The strongest private-label products
According to IBISWorld, dry grocery items and chilled packaged food categories have been the strongest private-label product performers, although private label alcohol has also been a strong winner for Woolworths and Coles.
Eggs, which in 2002–03 had the largest market private-label market share (of 61%), have dropped to number five in 2012–13 on a chart of private label product ratings, released by the Department of Agriculture, Fisheries and Forestry (DAFF).
“The decline is mainly due to a switch towards free-range, a segment not adequately represented by private-label players,” Ms Dobie commented.
Staple products, with a high degree of homogeneity, such as bread, butter, sugar and milk, have shown the strongest private-label growth.
In contrast, products such as chocolate, confectionery, soft drinks, cosmetics and sanitary products were weaker segments. IBISWorld cited consumers’ ongoing preference for a trusted, quality brand when purchasing these items.
Who is buying the supermarket private labels?

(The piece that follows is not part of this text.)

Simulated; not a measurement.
{"material": "Aea2 Si₂CN₄(100) on P6₃/mmc Ti(0001), which rearranged", "what": "A dielectric film's permittivity, and the inverse capacitance of its ideal interface, calculated in r²SCAN+rVV10", "check_against_measurements": "The interface capacitance from this method failed its check against measurements, so it is only an ideal, abrupt interface's and shouldn't be taken for a real device's. On six measured capacitors it did worse than guessing, being about 60 m²/F too low for two of amorphous Al₂O₃, for which sapphire stood in, and from 7 too low to 9 too high for the others. The permittivities were far better than guessing, but also missed the bars that were set beforehand: the static one through a few crystals with soft modes, and the electronic one narrowly.", "cell": {"method": "Both lattices are from r²SCAN+rVV10 in VASP, and the electrode is strained to fit the film. This is the pair's smallest fit, whose faces needn't be those that would grow. The learned potential PET-MAD, with D3's dispersion, relaxed 32 placings and chose the endings and how the two lie. r²SCAN+rVV10 in our DFT code then relaxed the stack to 0.01 eV/Å, within any symmetry that it nearly had, and with the electrode's last 3 Å held where that potential left it. The DFT runs have no spin. It wasn't searched for unstable modes, and nothing tests whether the two would react.", "film": {"bulk_lattice_lengths_A": [5.447, 13.937, 4.835], "atoms": 63, "thickness_between_outer_atoms_A": 23.1, "plane_at_the_interface_before_relaxing": "1 Si and 1 N"}, "electrode": {"bulk_lattice_lengths_A": [2.93, 2.93, 4.638], "atoms": 25, "thickness_between_outer_atoms_A": 11.0, "plane_at_the_interface_before_relaxing": "5 Ti", "strain_in_the_plane": "−4.7% and −4.9%"}, "shortest_distance_across": "2.12 Å, from the electrode's Ti to the film's N"}, "warnings": ["Some of these results are doubtful; see the notes after them."], "definitions": "The permittivity is along the film's normal. For a film of thickness t, 1/C per area is t/(ε ε₀) plus this one interface's inverse capacitance, and a capacitor's other interface adds its own. t counts from where the film would begin if all its atoms had the density of its middle, and each Å by which that plane is moved into the film adds 11.29/ε m²/F. A negative value only means that the film acts thinner than t. The added oxide thickness is the same quantity in Å of SiO₂. The electrode's imperfect screening is included. A small part of that, the Fermi level's rise within its bands, was worked out from its levels outside the program. Here t counts from -0.59 Å above the electrode's highest atom. Our DFT code's own output counts t from the input's dielectric_boundary, midway between the two sides, and lacks that small part, so it prints another value.", "with_relaxed_ions": {"method": "r²SCAN+rVV10, on 6×4 k-points with 0.15 eV of Gaussian smearing. A charged sheet over the film draws in 3×10¹² electrons per cm², and the values come from a straight line through the potential's change in the film. The ions relax in its field, at 0 K, with the film free along its normal and in shear but clamped in its plane. Constant forces cancel those that the first relaxation left.", "program": "Our DFT code (PAW, 500 eV)", "known_error": "The permittivity was a median of 4% from measurements at room temperature, on 39 crystals, but four of the five measured above 30 came out 18 to 110% too high. The inverse capacitance failed its check, and in trials on about 40 stacks a thicker film, a tighter relaxation or an electrode's finer k-mesh moved it by up to 0.8 m²/F, but for one that then fell into another structure.", "errors_from_the_lines_bend_and_any_leak_alone": {"permittivity": 0.007, "inverse_capacitance_m2_per_F": 0.04}, "static_permittivity": 5.12, "inverse_interface_capacitance_m2_per_F": -4.0, "added_oxide_thickness_A": -1.4}, "with_frozen_ions": {"method": "r²SCAN+rVV10, on 6×4 k-points with 0.15 eV of Gaussian smearing. A charged sheet over the film draws in 3×10¹² electrons per cm², and the values come from a straight line through the potential's change in the film. The ions are frozen.", "program": "Our DFT code (PAW, 500 eV)", "known_error": "The permittivity was 5% too high on average, against 36 measured crystals. This inverse capacitance wasn't compared with measurements. A k-mesh twice as fine moved it by up to 0.3 m²/F on ten electrodes. VASP repeated it within 0.5 on five of the six stacks that had a value in both codes.", "errors_from_the_lines_bend_and_any_leak_alone": {"permittivity": 0.004, "inverse_capacitance_m2_per_F": 0.06}, "electronic_permittivity": 2.89, "inverse_interface_capacitance_m2_per_F": -4.6, "added_oxide_thickness_A": -1.6}, "bulk_crystal": {"method": "The dielectric response of the film's bulk crystal in r²SCAN+rVV10, along the film's normal, at 0 K and in a fixed cell", "program": "our DFT code", "known_error": "Against measurements, the electronic value was 5% too high on average (41 crystals). The static one was a median of 5% off (43), but up to 60% too high where a mode is soft, and over three times too high in rutile.", "pressure_at_this_lattice_GPa": -0.2, "static_permittivity": 5.17, "electronic_permittivity": 2.85}, "structure": {"about": "As relaxed above. The first 63 atoms are the film's.", "cell_in_the_plane_A": [[4.835, 0.0], [2.418, 6.968]], "symbols": "N Si N C N Si N N Si N C N Si N N Si N C N Si N N Si N C N Si N N Si N C N Si N N Si N C N Si N N Si N C N Si N N Si N C N Si N N Si N C N Si N Ti Ti Ti Ti Ti Ti Ti Ti Ti Ti Ti Ti Ti Ti Ti Ti Ti Ti Ti Ti Ti Ti Ti Ti Ti", "positions_A": "3.95 1.65 39.99; 2.46 1.29 39.52; 1.76 -0.21 39.63; 4.39 5.56 39.57; 4.52 4.37 39.52; 4.66 2.75 38.97; 1.52 2.45 38.69; 3.95 2.70 37.36; 2.27 3.08 37.24; 2.00 4.75 37.09; 6.88 5.91 36.73; 4.46 0.10 36.39; 4.69 1.77 36.11; 1.52 2.18 35.96; 3.95 2.21 34.61; 2.27 1.92 34.43; 1.95 0.33 33.90; 1.99 -0.87 33.98; 4.39 4.90 34.07; 4.69 3.32 33.51; 1.53 3.02 33.31; 3.95 3.09 31.97; 2.28 3.50 31.83; 2.03 5.17 31.60; 4.47 -0.64 31.26; 4.45 0.51 30.93; 4.69 2.18 30.70; 1.53 2.58 30.57; 3.95 2.67 29.22; 2.27 2.36 29.02; 1.97 0.79 28.46; 2.00 -0.41 28.58; 4.39 5.36 28.69; 4.69 3.78 28.13; 1.53 3.48 27.93; 3.95 3.56 26.58; 2.28 3.97 26.44; 2.03 5.64 26.23; 4.48 -0.17 25.89; 4.46 0.98 25.55; 4.69 2.65 25.32; 1.53 3.06 25.17; 3.95 3.14 23.84; 2.27 2.83 23.63; 1.98 1.25 23.07; 2.01 0.05 23.18; 4.39 5.82 23.28; 4.69 4.24 22.74; 1.53 3.93 22.52; 3.94 3.98 21.21; 2.27 4.38 21.01; 2.02 6.05 20.75; 4.50 0.25 20.44; 4.52 1.40 20.09; 4.68 3.11 19.93; 1.52 3.44 19.76; 3.86 3.69 18.53; 2.30 3.01 18.26; 2.68 1.39 17.79; 1.87 0.27 17.42; 5.19 6.11 17.39; 4.63 4.46 17.19; 1.34 3.55 16.88; 4.93 2.70 6.00; 0.91 1.30 8.25; 4.97 2.76 10.74; 1.09 1.15 13.15; 4.81 2.88 15.17; 2.52 4.09 6.00; 3.33 2.70 8.25; 2.52 4.03 10.64; 3.20 2.69 13.06; 2.42 4.64 15.42; 2.52 6.88 6.00; 3.33 5.48 8.25; 2.44 6.97 10.77; 3.35 5.42 12.81; 4.46 0.35 17.02; 4.93 5.48 6.00; 5.74 4.09 8.25; 5.04 5.52 10.71; 5.78 4.28 13.10; 4.29 6.33 15.40; 2.52 1.30 6.00; 5.74 6.88 8.25; 2.49 1.24 10.74; 3.73 0.04 13.80; 2.45 1.90 15.74"}, "notes_on_the_results": {"warnings": ["The electrode's bonds have changed by 0.28 Å rms since it was joined, so it may no longer have the named structure.", "The two sides' outermost atoms pass each other by 0.1 Å, so the interface isn't quite abrupt."]}, "run_times": ["structure search with the learned potential PET-MAD and D3 (88 atoms): 316 s on 16 vCPUs (AMD EPYC).", "r²SCAN+rVV10 relaxation of the stack in our DFT code (88 atoms): 719 s on 16 vCPUs (AMD EPYC).", "r²SCAN+rVV10 gating of the stack with frozen ions in our DFT code (88 atoms): 376 s on 16 vCPUs (AMD EPYC).", "r²SCAN+rVV10 gating of the stack with relaxed ions in our DFT code (88 atoms): 977 s on 32 vCPUs (AMD EPYC).", "r²SCAN+rVV10 dielectric response of the bulk crystal in our DFT code (14 atoms): 118 s on 16 vCPUs (AMD EPYC)."]}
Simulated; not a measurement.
{"formula": "In3CrF6", "space_group": "P4/mnc", "property": "relaxed structure and formation energy", "method": {"name": "r²SCAN+U (U = 1 eV on Cr)", "program": "dft", "known_error": "On oxides and halides with a U in our tests, it missed measured formation enthalpies by 0.03 eV per atom and volumes by 1% on average. Its competing phases and elements may have used any of our builds. Put on one zero, their energies agreed within 0.13 meV per atom in nine of ten, but about one magnetic run in fifty ended in another state."}, "notes": ["A learned potential took the relaxation's first steps, and DFT finished it. No distortion of lower symmetry was looked for, except any that an order of spins or orbitals brings, so the crystal may be unstable against one.", "The hull is built from a list of measured and predicted phases of these elements, in the same method. Most of those were relaxed by a learned potential and then loosely by DFT, which in a few left the potential's cell as it was.", "The energies of the metals with a U, and of O₂, F₂ and Cl₂, each have a shift that is fitted to measured formation enthalpies.", "In our tests on fluorides of Cr and Co, the method favoured the metal's higher valence by about 0.2 eV per metal atom, which bears on the energy above the hull.", "A label such as In1 counts that element's sites, in the structure's order.", "The formation energy is relative to tetragonal In, Cr's fitted energy and F₂'s fitted energy.", "In our tests on five chlorides and bromides, the gap in r²SCAN with a U was up to 1.5 eV too narrow. We have tested no fluoride, whose gap may be several eV too narrow.", "r²SCAN+U can choose the wrong magnetic order, or give one to a crystal that really has none."], "caution": "Some of these results are doubtful; see the notes after them.", "structure": {"cell": {"a": 6.192, "c": 9.081}, "sites": [["In", "2a", 0, 0, 0], ["In", "4d", 0, 0.5, 0.25], ["Cr", "2b", 0, 0, 0.5], ["F", "4e", 0, 0, 0.2884], ["F", "8h", 0.2196, 0.3673, 0]], "relaxed_in": "r²SCAN+U (U = 1 eV on Cr)", "before_relaxation": {"source": "a calculated one from the Alexandria database", "space_group": "P4/mnc", "cell": {"a": 6.328, "c": 9.174}, "sites": [["In", "2a", 0, 0, 0], ["In", "4d", 0, 0.5, 0.25], ["Cr", "2b", 0, 0, 0.5], ["F", "4e", 0, 0, 0.2862], ["F", "8h", 0.2211, 0.3644, 0]]}}, "values": {"formation_energy_eV_per_atom": -2.271, "energy_above_hull_meV_per_atom": 78, "band_gap_eV": 1.99, "gap_is_direct": false, "least_direct_gap_eV": 2.47, "density_g_per_cm3": 4.87, "volume_Å3_per_atom": 17.41, "magnetic_order": "antiferromagnetic", "kind_of_order_is_decided_in_this_method": false, "net_moment_μB_per_formula_unit": 0.0, "dimensions_of_bonding": 3, "is_polar": false, "nearest_neighbours_Å": {"Cr–F": 1.92, "In–F": 2.62}, "neighbours": {"In1": "6 F (2 at 2.62 and 4 at 2.65 Å) [InF₆ octahedron]", "In2": "8 F (4 at 2.77 and 4 at 3.12 Å) [4 more F at 3.65 Å]", "Cr": "6 F at 1.92 Å [CrF₆ octahedron]", "F1": "1 Cr at 1.92 Å and 5 In (1 at 2.62 and 4 at 3.12 Å)", "F2": "1 Cr at 1.92 Å and 3 In (1 at 2.65 and 2 at 2.77 Å)"}, "shortest_distances_of_other_pairs_Å": {"In–In": 3.84, "In–Cr": 3.84}, "lowest_mixture_of_other_formulas": [{"formula": "InF2", "space_group": "C2/c", "share_of_atoms": 0.45, "formation_energy_eV_per_atom": -2.512, "structure_is_from": "Alexandria"}, {"formula": "CrF3", "space_group": "R-3c", "share_of_atoms": 0.4, "formation_energy_eV_per_atom": -3.044, "structure_is_from": "the Materials Project"}, {"formula": "In", "share_of_atoms": 0.15}], "energy_above_that_mixture_meV_per_atom": 78}, "notes_on_the_results": {"notes": ["The lowest orders that were compared lie within 1 meV per magnetic atom of each other, so in this method the crystal would order only below about 10 K, if at all, unless other pairs of spins couple more strongly.", "Through its 6 F, In1 shares edges with 8 In, and corners with 6 Cr. Through its 8 F, In2 shares edges with 10 In and 4 Cr, and corners with 4 In. Through its 6 F, Cr shares edges with 8 In, and corners with 6 In.", "Another structure of this formula, one from Alexandria in space group R-3, lies 57 meV per atom below the crystal. That structure has a formation energy of −2.328 eV per atom and 16.5 Å³ per atom, and is listed with 20 atoms in its primitive cell. On its own mesh of k-points, that structure's gap is 1.5 eV in r²SCAN+U (a full calculation may find another magnetic order, and a gap that differs by about 1 eV).", "The magnetic order is undecided, since the lowest states are too close to rank with confidence.", "Occupations of the d shells' natural orbitals, out of 1 for each spin, with U = 1 eV on Cr: Cr, majority 0.98 × 3, 0.25 × 2 and minority 0.20 × 2, 0.08 × 3.", "The band gap is indirect, from Γ to A. The least direct gap lies at A."]}, "run_times": {"relaxation_and_ground_state": ["The learned potential PET-OMat, first guess at the structure, which DFT may not use (20 atoms): 10 s on 4 vCPUs (Intel Xeon).", "r²SCAN+U single point, 4 runs (20 atoms, spin-polarised): from 15 s (36 k-points, light settings) to 20 s (36 k-points) on 4 vCPUs (AMD EPYC), summing to 67 s.", "r²SCAN+U single point, 3 runs (40 atoms, spin-polarised, light settings): from 12 s to 14 s (both of those: 16 k-points) on 16 vCPUs (AMD EPYC), summing to 39 s.", "r²SCAN+U relaxation, 3 runs (20 atoms, spin-polarised): from 15 s (36 k-points, 6 steps) to 17 s (108 k-points, 2 steps) on 16 vCPUs (AMD EPYC), summing to 47 s.", "r²SCAN+U single point (20 atoms, 36 k-points, light settings): 17 s on 4 vCPUs (AMD EPYC).", "r²SCAN+U single point (20 atoms, 36 k-points, light settings): 23 s on 16 vCPUs (AMD EPYC).", "r²SCAN+U single point with band energies, 2 runs (20 atoms, 108 k-points, spin-polarised): 12 s (bands at 6 k-points) and 24 s (bands at 49 k-points) on 16 vCPUs (AMD EPYC).", "Together these used 45 vCPU-minutes."]}}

IBISWorld noted that private labels are most popular with Australia’s low-income families (those earning less than $44,000 per annum), accounting for over 40% of their total grocery bill.
Consumers in middle and higher income groups represent the strongest growth opportunities for retailers looking to push private-label products. Ms Dobie said, “Major supermarkets are introducing premium, organic and fair trade products – such as Woolworths’ ‘Select’ range – to attract private-label buyers from all walks of life.”